Researcher: Dr. Soudip Basu, Technische Universität Berlin, Chair of Materials for Additive Manufacturing
Measuring facility: ZELMI: Center for Electron Microscopy (TU Berlin)
Additive manufacturing of metallic systems generates large numbers of heterogeneities at multiple length scales. To effectively leverage the benefits of additive manufacturing, we need to understand and exploit these heterogeneities to obtain desirable mechanical properties. In the current project, pure aluminium and two different aluminium alloy compositions (pure Al, Al-Mg and Al-Mg-Ti-Zr) with increasing degree of chemical and microstructural complexity will be investigated to understand the (micro)structure-property correlations. This will help to design beneficial microstructures by utilizing the underlying the process-structure correlations as part of a larger effort to understand the complete design space in additively manufactured aluminium alloys as a model material. To the above end, correlative micromechanical experiments like microscopic digital image correlation (μDIC), geometrically necessary dislocation (GND) density mapping by electron backscattered diffraction (EBSD), hardness mapping, and macroscopic mechanical property measurements will be performed inside a scanning electron microscope. The obtained results will be analysed and used to explain the deformation behaviour at the microstructural length scale. The following figure illustrates an example of the results obtained for another aluminium alloy (Al-Mg-Sc-Zr) alloy, Scalmalloy.

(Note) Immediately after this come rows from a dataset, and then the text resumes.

Relaxed structures: CaNiGeH

The amount of Ga in CaNiGeH was varied, by putting it in place of one Ge atom in cells of 32 and 16 atoms. In each cell the atoms and the lattice relaxed.

CaNiGeH (P4/nmm), relaxed in PBEsol (VASP):
{"group": "P4/nmm", "origin": 2, "cell": {"a": 3.948, "c": 7.561}, "sites": [["Ca", "2c", 0.25, 0.25, 0.8483], ["Ge", "2c", 0.25, 0.25, 0.338], ["H", "2a", 0.25, 0.75, 0], ["Ni", "2b", 0.25, 0.75, 0.5]]}

CaNiGeH (P4/nmm), relaxed in vdW-DF-C09 (SIESTA):
{"group": "P4/nmm", "origin": 2, "cell": {"a": 3.95, "c": 7.534}, "sites": [["Ca", "2c", 0.25, 0.25, 0.849], ["Ge", "2c", 0.25, 0.25, 0.3314], ["H", "2a", 0.25, 0.75, 0], ["Ni", "2b", 0.25, 0.75, 0.5]]}

Ga substituting for Ge in CaNiGeH (P4/nmm), 12.5% Ga, relaxed in PBEsol (VASP):
{"group": "I4mm", "cell": {"a": 7.879, "c": 15.201}, "sites": [["Ca", "2a", 0, 0, 0.1746], ["Ca", "2a", 0, 0, 0.674], ["Ca", "4b", 0, 0.5, 0.1738], ["Ca", "8c", 0.2491, 0.2491, 0.8254], ["Ga", "2a", 0, 0, 0.4183], ["Ge", "2a", 0, 0, 0.9176], ["Ge", "4b", 0, 0.5, 0.4191], ["Ge", "8c", 0.2494, 0.2494, 0.0812], ["H", "8d", 0, 0.2495, 0.2507], ["H", "8d", 0, 0.25, 0.7495], ["Ni", "8d", 0, 0.249, 0.9996], ["Ni", "8d", 0, 0.2524, 0.501]]}

Ga substituting for Ge in CaNiGeH (P4/nmm), 12.5% Ga, relaxed in vdW-DF-C09 (SIESTA):
{"group": "I4mm", "cell": {"a": 7.88, "c": 15.169}, "sites": [["Ca", "2a", 0, 0, 0.1746], ["Ca", "2a", 0, 0, 0.6744], ["Ca", "4b", 0, 0.5, 0.1741], ["Ca", "8c", 0.2489, 0.2489, 0.825], ["Ga", "2a", 0, 0, 0.4149], ["Ge", "2a", 0, 0, 0.9142], ["Ge", "4b", 0, 0.5, 0.4162], ["Ge", "8c", 0.2494, 0.2494, 0.0845], ["H", "8d", 0, 0.2492, 0.2507], ["H", "8d", 0, 0.2502, 0.7494], ["Ni", "8d", 0, 0.2486, 0.9996], ["Ni", "8d", 0, 0.2521, 0.5011]]}

Ga substituting for Ge in CaNiGeH (P4/nmm), 25% Ga, relaxed in PBEsol (VASP):
{"group": "I4mm", "cell": {"a": 5.542, "c": 15.352}, "sites": [["Ca", "2a", 0, 0, 0.1733], ["Ca", "2a", 0, 0, 0.6745], ["Ca", "4b", 0, 0.5, 0.3244], ["Ga", "2a", 0, 0, 0.4168], ["Ge", "2a", 0, 0, 0.9191], ["Ge", "4b", 0, 0.5, 0.0823], ["H", "8c", 0.2492, 0.2492, 0.25], ["Ni", "8c", 0.2488, 0.2488, 0.0007]]}

Ga substituting for Ge in CaNiGeH (P4/nmm), 25% Ga, relaxed in r2SCAN (GPAW):
{"group": "I4mm", "cell": {"a": 5.566, "c": 15.846}, "sites": [["Ca", "2a", 0, 0, 0.1733], ["Ca", "2a", 0, 0, 0.6741], ["Ca", "4b", 0, 0.5, 0.3246], ["Ga", "2a", 0, 0, 0.4211], ["Ge", "2a", 0, 0, 0.922], ["Ge", "4b", 0, 0.5, 0.0787], ["H", "8c", 0.2493, 0.2493, 0.25], ["Ni", "8c", 0.2481, 0.2481, 0.0007]]}

Ga substituting for Ge in CaNiGeH (P4/nmm), 25% Ga, relaxed in vdW-DF-C09 (SIESTA):
{"group": "I4mm", "cell": {"a": 5.552, "c": 15.281}, "sites": [["Ca", "2a", 0, 0, 0.1738], ["Ca", "2a", 0, 0, 0.6749], ["Ca", "4b", 0, 0.5, 0.3244], ["Ga", "2a", 0, 0, 0.414], ["Ge", "2a", 0, 0, 0.9154], ["Ge", "4b", 0, 0.5, 0.085], ["H", "8c", 0.2491, 0.2491, 0.2502], ["Ni", "8c", 0.2484, 0.2484, 0.0006]]}
Relaxed crystal structures

CsLiCd3Te4 (R3m), relaxed in r2SCAN+rVV10:
{"group": "R3m", "cell": {"a": 4.647, "c": 50.09}, "sites": [["Cs", "3a", 0, 0, 0.6667], ["Li", "3a", 0, 0, 0.9348], ["Cd", "3a", 0, 0, 0.408], ["Cd", "3a", 0, 0, 0.8153], ["Cd", "3a", 0, 0, 0.225], ["Te", "3a", 0, 0, 0.0548], ["Te", "3a", 0, 0, 0.4644], ["Te", "3a", 0, 0, 0.8721], ["Te", "3a", 0, 0, 0.2808]]}

CsLiCd2Te3 (P2221), relaxed in r2SCAN+rVV10:
{"group": "P222_1", "cell": {"a": 6.546, "b": 11.139, "c": 6.521}, "sites": [["Cs", "2a", 0.2512, 0, 0], ["Li", "2c", 0, 0.3297, 0.25], ["Cd", "2c", 0, 0.6571, 0.25], ["Cd", "2d", 0.5, 0.345, 0.25], ["Te", "2b", 0.246, 0.5, 0], ["Te", "4e", 0.749, 0.2007, 0.0017]]}

CsNaCd2Te3 (P2221), relaxed in r2SCAN+rVV10:
{"group": "P222_1", "cell": {"a": 6.64, "b": 11.191, "c": 6.636}, "sites": [["Cs", "2a", 0.2445, 0, 0], ["Na", "2c", 0, 0.3341, 0.25], ["Cd", "2c", 0, 0.6569, 0.25], ["Cd", "2d", 0.5, 0.3389, 0.25], ["Te", "2b", 0.2563, 0.5, 0], ["Te", "4e", 0.7351, 0.1988, 0.9846]]}

CsNaCdTe2 (I-4m2), relaxed in r2SCAN+rVV10:
{"group": "I-4m2", "cell": {"a": 4.773, "c": 15.629}, "sites": [["Cs", "2a", 0, 0, 0], ["Cd", "2c", 0, 0.5, 0.25], ["Na", "2d", 0, 0.5, 0.75], ["Te", "4e", 0, 0, 0.3608]]}

CsCuCd2Te3 (P2221), relaxed in r2SCAN+rVV10:
{"group": "P222_1", "cell": {"a": 6.472, "b": 11.474, "c": 6.463}, "sites": [["Cs", "2a", 0.2533, 0, 0], ["Cu", "2c", 0, 0.2377, 0.25], ["Cd", "2c", 0, 0.6461, 0.25], ["Cd", "2d", 0.5, 0.3556, 0.25], ["Te", "2b", 0.2476, 0.5, 0], ["Te", "4e", 0.7362, 0.2062, -0.0129]]}

CsCuCd3Te4 (C222), relaxed in r2SCAN+rVV10:
{"group": "C222", "cell": {"a": 6.491, "b": 29.508, "c": 6.467}, "sites": [["Cs", "4k", 0.25, 0.25, 0.254], ["Cu", "4g", 0, 0.1578, 0], ["Cd", "2a", 0, 0, 0], ["Cd", "2c", 0.5, 0, 0.5], ["Cd", "4h", 0, 0.1122, 0.5], ["Cd", "4g", 0, 0.612, 0], ["Te", "8l", 0.2492, 0.0558, 0.2496], ["Te", "8l", 0.2633, 0.1698, 0.7374]]}

CsCd3AuTe4 (C222), relaxed in r2SCAN+rVV10:
{"group": "C222", "cell": {"a": 6.508, "b": 29.909, "c": 6.525}, "sites": [["Cs", "4k", 0.25, 0.25, 0.2623], ["Au", "4g", 0, 0.1644, 0], ["Cd", "2a", 0, 0, 0], ["Cd", "2c", 0.5, 0, 0.5], ["Cd", "4h", 0, 0.1098, 0.5], ["Cd", "4g", 0, 0.6093, 0], ["Te", "8l", 0.2485, 0.0545, 0.2493], ["Te", "8l", 0.2814, 0.1662, 0.7203]]}

CsCd3AuTe4 (I-4m2), relaxed in r2SCAN+rVV10:
{"group": "I-4m2", "cell": {"a": 4.808, "c": 28.412}, "sites": [["Cs", "2c", 0, 0.5, 0.25], ["Au", "2d", 0, 0.5, 0.75], ["Cd", "2a", 0, 0, 0], ["Cd", "4e", 0, 0, 0.6079], ["Te", "4f", 0, 0.5, 0.0537], ["Te", "4f", 0, 0.5, 0.8403]]}

CsLiCd3Te4 (C222), relaxed in r2SCAN+rVV10:
{"group": "C222", "cell": {"a": 6.524, "b": 28.845, "c": 6.523}, "sites": [["Cs", "4k", 0.25, 0.25, 0.2514], ["Li", "4g", 0, 0.1243, 0], ["Cd", "2a", 0, 0, 0], ["Cd", "2c", 0.5, 0, 0.5], ["Cd", "4h", 0, 0.1166, 0.5], ["Cd", "4g", 0, 0.6165, 0], ["Te", "8l", 0.2492, 0.0569, 0.2493], ["Te", "8l", 0.2507, 0.1723, 0.7495]]}

CsAgCd3Te4 (C222), relaxed in r2SCAN+rVV10:
{"group": "C222", "cell": {"a": 6.551, "b": 29.214, "c": 6.501}, "sites": [["Cs", "4k", 0.25, 0.25, 0.2382], ["Ag", "4g", 0, 0.1452, 0], ["Cd", "2a", 0, 0, 0], ["Cd", "2c", 0.5, 0, 0.5], ["Cd", "4h", 0, 0.1132, 0.5], ["Cd", "4g", 0, 0.6136, 0], ["Te", "8l", 0.2489, 0.0559, 0.2482], ["Te", "8l", 0.2761, 0.1704, 0.7222]]}

CsLiCdTe2 (P42/mmc), relaxed in r2SCAN+rVV10:
{"group": "P4_2/mmc", "cell": {"a": 4.62, "c": 15.621}, "sites": [["Cs", "2c", 0, 0.5, 0], ["Cd", "2e", 0, 0, 0.25], ["Li", "2f", 0.5, 0.5, 0.25], ["Te", "4i", 0, 0.5, 0.3572]]}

As can be seen in the figure below, data from such micromechanical experiments can be used to discern deformation mechanisms in these complex microstructures. In the example given here, strain accumulation seems to be more prevalent in the coarse-grained melt interior regions, while GND density localizes at the interface between fine- and coarse- grained regions due to the load sharing between these regions of different strengths.